A friend has sent me a wonderful little book entitled “The Music of Silence” by David Steindl-Rast, Benedictine Monk.
It examines the portioning of each day into episodes of peculiar significance consistent with the stages of the Gregorian chants, made regular exercise in the monastic life.
At the Sixth Hour Chant (Sext – Noon) the author reflects on a story concerning the induction of a certain Zen Buddhist Abbot in New York. In the midst of the most solemn portion of the service the Abbot’s wrist watch went off, sounding noon. His response to the gathering was very direct, “That’s my watch, and it is no accident. I have resolved at the noon hour, wherever I am and whatever I am doing to stop, reflect and pray for peace for a world that needs it.”

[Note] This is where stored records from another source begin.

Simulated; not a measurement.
{"formula": "Na3YSc2Se6", "space_group": "C2/m", "property": "electric field gradients and quadrupole couplings", "method": {"name": "r²SCAN", "program": "dft", "known_error": "In our tests on 74 crystals, 83 quadrupole couplings of various elements lay typically 10% from the measured ones, and within 25% four times in five, though small ones can be far off."}, "notes": ["The gradients are for atoms at rest. Vzz is the tensor's principal value of largest size. A coupling is the size of eQVzz/h, for the isotope's tabulated quadrupole moment Q (Stone, IAEA, INDC(NDS)-0833, 2021). A site's number counts its element's sites in the structure's order.", "The remaining notes are on the crystal's structure and ground state.", "The gap in r²SCAN is typically 20 to 30% too narrow, by our tests."], "values": {"sites": {"Na1": {"Vzz_1e21_V_per_m2": -0.38, "asymmetry": 0.1, "Vzz_axis": "at 15° to its shortest bond (to Se)", "isotope": "23Na", "quadrupole_coupling_size_MHz": 0.947, "highest_NQR_line_MHz": 0.474}, "Na2": {"Vzz_1e21_V_per_m2": -0.24, "asymmetry": 0.65, "Vzz_axis": "at 43° to its shortest bond (to Se)", "isotope": "23Na", "quadrupole_coupling_size_MHz": 0.616, "highest_NQR_line_MHz": 0.329}, "Y": {"Vzz_1e21_V_per_m2": 1.18, "asymmetry": 0.12}, "Sc": {"Vzz_1e21_V_per_m2": -0.043, "asymmetry": 0.32, "isotope": "45Sc", "quadrupole_coupling_size_MHz": 0.228, "highest_NQR_line_MHz": 0.048}, "Se1": {"Vzz_1e21_V_per_m2": -2.73, "asymmetry": 0.05}, "Se2": {"Vzz_1e21_V_per_m2": -2.65, "asymmetry": 0.16}}}, "structure": {"cell": {"a": 6.923, "b": 11.995, "c": 7.275, "beta": 108.55}, "sites": [["Na", "2a", 0, 0, 0], ["Na", "4g", 0, 0.3356, 0], ["Y", "2d", 0, 0.5, 0.5], ["Sc", "4h", 0, 0.1671, 0.5], ["Se", "4i", 0.229, 0, 0.7234], ["Se", "8j", 0.2474, 0.3273, 0.7231]], "relaxed_in": "r²SCAN", "starting_structure": "a calculated one from the Alexandria database"}, "ground_state": {"method": "r²SCAN", "program": "dft", "energy_above_hull_meV_per_atom": 7, "magnetic_order": "none"}, "run_times": {"this_property": ["r²SCAN single point with electric field gradients (12 atoms, 180 k-points): 9 s on 16 vCPUs (Intel Xeon)."]}}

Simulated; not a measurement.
{"formula": "Ru2AlSn", "space_group": "Fm-3m", "property": "optical response and colour of a metal", "method": {"name": "r²SCAN", "program": "dft", "known_error": "In our tests on 21 metals, its reflectance near 633 nm missed the measured one by 4 percentage points in the median, but by 19 to 28 in copper, TiN and AuAl₂, and in an earlier test by 38 in VN."}, "notes": ["The spectrum is that of independent particles, without local fields or spin–orbit coupling. The free electrons' damping isn't calculated, but taken as 0.1 eV. The transitions between bands are smeared by 0.1 eV, and their lifetimes, which would smooth peaks and dips, are left out.", "A reflectance is a flat surface's at normal incidence, and the colour is that of its mirror reflection in daylight. They and ε are means over polarisations. The film is free-standing and has that mean ε, and the sunlight is AM1.5G. The sphere is far smaller than the wavelength, and a value for a range is a mean over photon energy.", "The lowest plasmon is taken as the first energy at which ε₁ rises through zero with an ε₂ under 2, or under 5 if that zero is sharp. The strongest peak of energy loss can lie far higher."], "values": {"unscreened_plasma_energy_of_free_electrons_eV": 5.94, "lowest_plasmon_eV": 1.49, "interband_onset_eV": null, "width_of_clear_window_above_plasmon_eV": 0.0, "reflectance_percent": {"450 nm": 44, "550 nm": 41, "633 nm": 36, "650 nm": 34}, "permittivity_at_633_nm": {"ε1": 9.4, "ε2": 9.4}, "interband_ε2": {"0.5 eV": 16, "0.75 eV": 5.3, "1 eV": 2.5, "1.25 eV": 1.9, "1.5 eV": 3.2, "2 eV": 9.7, "3 eV": 11, "5 eV": 4.9}, "colour_CIELAB": {"L*": 70, "a*": -4, "b*": -4, "C*": 5}, "sunlight_absorbed_by_an_opaque_piece_percent": 47, "daylight_through_a_10_nm_film_percent": 32, "absorption_of_a_small_sphere_in_water_um2_per_um3": {"400 to 700 nm": 13, "700 to 1350 nm": 13}, "mean_interband_ε2_from_800_to_2500_nm": 4.3}, "structure": {"cell": {"a": 6.186}, "sites": [["Ru", "8c", 0.25, 0.25, 0.25], ["Al", "4a", 0, 0, 0], ["Sn", "4b", 0.5, 0.5, 0.5]], "relaxed_in": "r²SCAN", "starting_structure": "a calculated one from the Alexandria database"}, "ground_state": {"method": "r²SCAN", "program": "dft", "energy_above_hull_meV_per_atom": 4, "magnetic_order": "none"}, "notes_on_the_results": {"notes": ["With the transitions between bands, the lowest plasmon lies at 1.49 eV, where the mean ε₁ rises through zero and ε₂, with the free electrons' part, is 4.2. With such a loss a zero counts only if its width is under a fifth of its energy, and this one's width is 0.29 eV, which depends on the assumed damping.", "Up to 8 eV, the mean ε₂ of the transitions between bands has local peaks of 16 at 2.6 eV and 14 at 3.5 eV. It is already over 1 at 0.3 eV, the lowest energy that is looked at, so no onset is given. It is over 1 at the plasmon, so no clear window, in which it would stay under 1, opens there.", "Between 0.5 and 5 eV, a small sphere of it in water absorbs with its most prominent peak at 1.38 eV, where its cross-section for each volume is 39 μm² per μm³ and ε is −3.6 + 3.8i. The sphere's plasmon needs ε₁ near −3.5 and a small ε₂."]}, "run_times": {"this_property": ["r²SCAN single point with independent-particle optics (4 atoms, 1,024 k-points, 54 bands, k·p interpolation between the k-points): 24 s on 4 vCPUs (AMD EPYC)."]}}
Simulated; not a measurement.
{"formula": "Zr3Se", "space_group": "I-4", "property": "plasma frequency and Fermi velocity", "method": {"name": "r²SCAN", "program": "The DFT code and BoltzTraP2 26.3.1", "known_error": "In our tests on 28 metals, its plasma frequencies missed the measured ones by 13% in the median and were mostly too high, most of all in the magnets Fe and FeSn, at 1.7 and 2.6 times the measured."}, "notes": ["BoltzTraP2 interpolated the bands from 1898 irreducible k-points. The sums over the Fermi surface are at 300 K, without spin–orbit coupling. The plasma frequency is Drude's, unscreened. All electrons are taken to have one mean free path λ, which isn't calculated. Correlations that make electrons heavier are left out."], "caution": "The crystal's structure or ground state is in some doubt; see the notes after the results.", "values": {"plasma_frequency_eV": 1.5, "rms_fermi_velocity_1e5_m_per_s": 1.59, "resistivity_times_mean_free_path_1e-16_ohm_m2": 38.4, "lowest_plasma_frequency_eV": 1.34, "highest_plasma_frequency_eV": 1.57, "resistivity_times_mean_free_path_along_best_axis_1e-16_ohm_m2": 36.0, "resistivity_times_mean_free_path_along_worst_axis_1e-16_ohm_m2": 44.5}, "structure": {"cell": {"a": 11.101, "c": 5.393}, "sites": [["Zr", "8g", 0.0228, 0.1374, 0.2281], ["Zr", "8g", 0.0844, 0.6041, 0.0242], ["Zr", "8g", 0.1807, 0.7171, 0.5022], ["Se", "8g", 0.0383, 0.2092, 0.7251]], "relaxed_in": "r²SCAN", "starting_structure": "a calculated one from the Alexandria database"}, "ground_state": {"method": "r²SCAN", "program": "dft", "energy_above_hull_meV_per_atom": 16, "magnetic_order": "none"}, "notes_on_the_results": {"notes": ["The plasma frequency is 1.57 eV in the ab plane and 1.34 along c, with a root mean square of 1.50. On their own k-mesh, these sums have 0.71 states per eV and atom at the Fermi level.", "The resistivity times λ is 36.0 × 10⁻¹⁶ Ω m² in the ab plane and 44.5 along c, with a harmonic mean of 38.4.", "The remaining notes are on the crystal's structure and ground state.", "Another structure of this formula, one from Alexandria in space group P4_2/n, lies 11 meV per atom below the crystal."]}, "run_times": {"this_property": ["r²SCAN single point with band energies, 10 runs (16 atoms, 160 k-points): from 23 s (bands at 50 k-points) to 2.7 min (bands at 949 k-points) on 16 vCPUs (AMD EPYC), summing to 15 min.", "BoltzTraP2, band interpolation and Boltzmann transport, 5 runs (16 atoms, 9 bands): from 3 s (50 irreducible k-points) to 23 s (1,898 irreducible k-points) on 4 vCPUs (AMD EPYC), summing to 38 s.", "Together these used 3.9 vCPU-hours."]}}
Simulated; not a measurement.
{"formula": "Y2RhGa8", "space_group": "P4/mmm", "property": "electric field gradients and quadrupole couplings", "method": {"name": "r²SCAN", "program": "dft", "known_error": "In our tests on 74 crystals, 83 quadrupole couplings of various elements lay typically 10% from the measured ones, and within 25% four times in five, though small ones can be far off."}, "notes": ["The gradients are for atoms at rest. Vzz is the tensor's principal value of largest size. A coupling is the size of eQVzz/h, for the isotope's tabulated quadrupole moment Q (Stone, IAEA, INDC(NDS)-0833, 2021). A site's number counts its element's sites in the structure's order."], "caution": "Some of these results are doubtful; see the notes after them.", "values": {"sites": {"Y": {"Vzz_1e21_V_per_m2": -0.84, "asymmetry": 0.0}, "Rh": {"Vzz_1e21_V_per_m2": -0.74, "asymmetry": 0.0}, "Ga1": {"Vzz_1e21_V_per_m2": 7.74, "asymmetry": 0.18, "Vzz_axis": "at right angles to c", "isotope": "69Ga", "quadrupole_coupling_size_MHz": 32.0, "highest_NQR_line_MHz": 16.1}, "Ga2": {"Vzz_1e21_V_per_m2": 5.37, "asymmetry": 0.0, "Vzz_axis": "along c", "isotope": "69Ga", "quadrupole_coupling_size_MHz": 22.2, "highest_NQR_line_MHz": 11.1}, "Ga3": {"Vzz_1e21_V_per_m2": 12.5, "asymmetry": 0.47, "Vzz_axis": "at right angles to c", "isotope": "69Ga", "quadrupole_coupling_size_MHz": 51.5, "highest_NQR_line_MHz": 26.7}}}, "structure": {"cell": {"a": 4.271, "c": 11.079}, "sites": [["Y", "2g", 0, 0, 0.3089], ["Rh", "1a", 0, 0, 0], ["Ga", "2e", 0, 0.5, 0.5], ["Ga", "2h", 0.5, 0.5, 0.3028], ["Ga", "4i", 0, 0.5, 0.1215]], "relaxed_in": "r²SCAN", "starting_structure": "a calculated one from the Alexandria database"}, "ground_state": {"method": "r²SCAN", "program": "dft", "energy_above_hull_meV_per_atom": 32, "magnetic_order": "none"}, "notes_on_the_results": {"notes": ["By Löwdin's projections, Ga1's p orbital along the axis of Vzz holds 0.54 electrons, and the two across it 0.72 each on average; Ga2's p orbital along the axis of Vzz holds 0.61 electrons, and the two across it 0.72 each on average; Ga3's p orbital along the axis of Vzz holds 0.52 electrons, and the two across it 0.75 each on average. These counts move charge from anions to cations, so they compare only between sites with like neighbours, and to about 0.03 electron. In our tests such counts followed large changes of a gradient, but not always those of about 10%.", "At Y and Rh, a coarser mesh of k-points may change the gradient by up to a quarter, or by 0.04 × 10²¹ V/m² where it is small."]}, "run_times": {"this_property": ["r²SCAN single point with electric field gradients (11 atoms, 968 k-points): 11 s on 16 vCPUs (AMD EPYC).", "r²SCAN single point with electric field gradients (11 atoms, 432 k-points): 21 s on 4 vCPUs (AMD EPYC).", "r²SCAN single point (11 atoms, 432 k-points): 24 s on 4 vCPUs (AMD EPYC).", "Together these used 5.9 vCPU-minutes."]}}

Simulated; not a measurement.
{"formula": "BaNiO3", "space_group": "P6_3/mmc", "property": "refractive index and optical absorption", "method": {"name": "r²SCAN+U by independent particles, moved to HSE06's gap, without excitons, local fields, phonons or spin–orbit coupling", "program": "dft", "known_error": "In our test on pyrite, in which so large a shift was set by d levels, this method put the edge of absorption over 1 eV too high."}, "notes": ["The onsets share the error of HSE06's gap. In our tests on eight compounds of Cr, Fe, Co or Ni without moments, HSE06's gap was always wider than the measured one, by 0.5 to 2.3 eV, about as much as it lay above plain r²SCAN's.", "The remaining notes are on the crystal's structure and ground state.", "In a compound of low-spin Fe, Co or Ni without moments, the gap in r²SCAN+U can be too wide as well as too narrow."], "caution": "Some of these results are doubtful; see the notes after them.", "structure": {"cell": {"a": 5.65, "c": 4.779}, "sites": [["Ba", "2c", "1/3", "2/3", 0.25], ["Ni", "2a", 0, 0, 0], ["O", "6h", 0.8531, 0.7062, 0.25]], "relaxed_in": "r²SCAN+U (U = 2.4 eV on Ni)", "starting_structure": "a calculated one from the Materials Project"}, "values": {"refractive_index_at_long_wavelengths": 2.35, "electronic_permittivity": 5.53, "refractive_index_at_589_nm": 2.51, "refractive_index_at_589_nm_by_polarisation": {"across c": 2.41, "along c": 2.72}, "birefringence_at_long_wavelengths": 0.257, "birefringence_at_589_nm": 0.316, "abbe_number": 10, "onset_of_direct_absorption_at_1_per_μm_eV": 3.49, "onset_above_band_gap_eV": 0.25, "onset_of_direct_absorption_at_10_per_μm_eV": 3.67, "direct_absorption_at_589_nm_per_μm": 0, "efficiency_of_an_ideal_solar_cell_0.5_μm_thick_by_direct_absorption_percent": 1.5}, "ground_state": {"method": "r²SCAN+U", "program": "dft", "energy_above_hull_meV_per_atom": 0, "magnetic_order": "none"}, "notes_on_the_results": {"notes": ["The shift to HSE06's gap, of 1.25 eV, is probably set by d or f levels. It would then be false for the other transitions, and this spectrum far from the real one.", "Every transition is moved up by 1.25 eV, which makes the least direct gap 3.25 eV, as in HSE06. That is also its band gap, to within 0.02 eV.", "The transition across r²SCAN+U's least direct gap, at Γ, is forbidden or nearly so: its Kane energy 2|p|²/m is under 0.01 eV. The first transition at that point whose mean Kane energy is 1 eV or more lies 2.18 eV higher.", "Some polarisation reaches 1 per μm at 3.40 eV, and at 3.53 eV all of them do, a spread of 0.14 eV. By axis, it is first reached at 3.53 eV across c and 3.40 eV along c.", "Up to 10 eV, the mean ε₂, smoothed, has peaks of 14 at 4.0 eV, 11 at 5.1 eV, 2.4 at 7.6 eV and 2.2 at 8.5 eV.", "If this gap lies between the filled and the empty d levels of Ni, HSE06 may overstate it, since in pyrite it sets such levels over 1 eV farther apart than GW does (Zhang and Jiang, 2021, Front. Chem. 9, 747972). The onsets would then be too high, and the index too low.", "The remaining notes are on the crystal's structure and ground state.", "The crystal's relaxation began in space group P6_3mc with 10 atoms in the primitive cell, and ended within 0.03 Å of the higher symmetry of space group P6_3/mmc."]}, "run_times": {"this_property": ["HSE06 single point with band energies (10 atoms, 80 k-points, bands at 2 k-points): 39 s on 16 vCPUs (AMD EPYC).", "r²SCAN+U single point with independent-particle optics, 2 runs (10 atoms, 392 k-points): 11 s (1 k-point for the optics, 35 empty bands) and 4.4 min (50 empty bands) on 4 vCPUs (AMD EPYC).", "Together these used 29 vCPU-minutes."]}}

In the moment that followed the large gathering remained quiet and prayerful as the leader had suggested. An unforgettable “now” in the passing of time.
Author David reflected:
“I have told the story of the Abbot’s installation many times, and I always find that people are eager to help revive this custom. Now, all over the world, people are praying at high noon for peace, as we have done in the monastery for hundreds of years. How beautiful it would be to hear bells and gongs from famous shrines ring out peace on radio and television at high noon.”
Instead, regrettably, our communities are full of adults focusing on violent sports, wrangling politicians, nuclear debates, survivor celebrities and striving merchandisers; our children are lost in games of monstrous conflict and mayhem and tales of wizardry and domination.
Oh come Prince of Peace to settle the Tempest.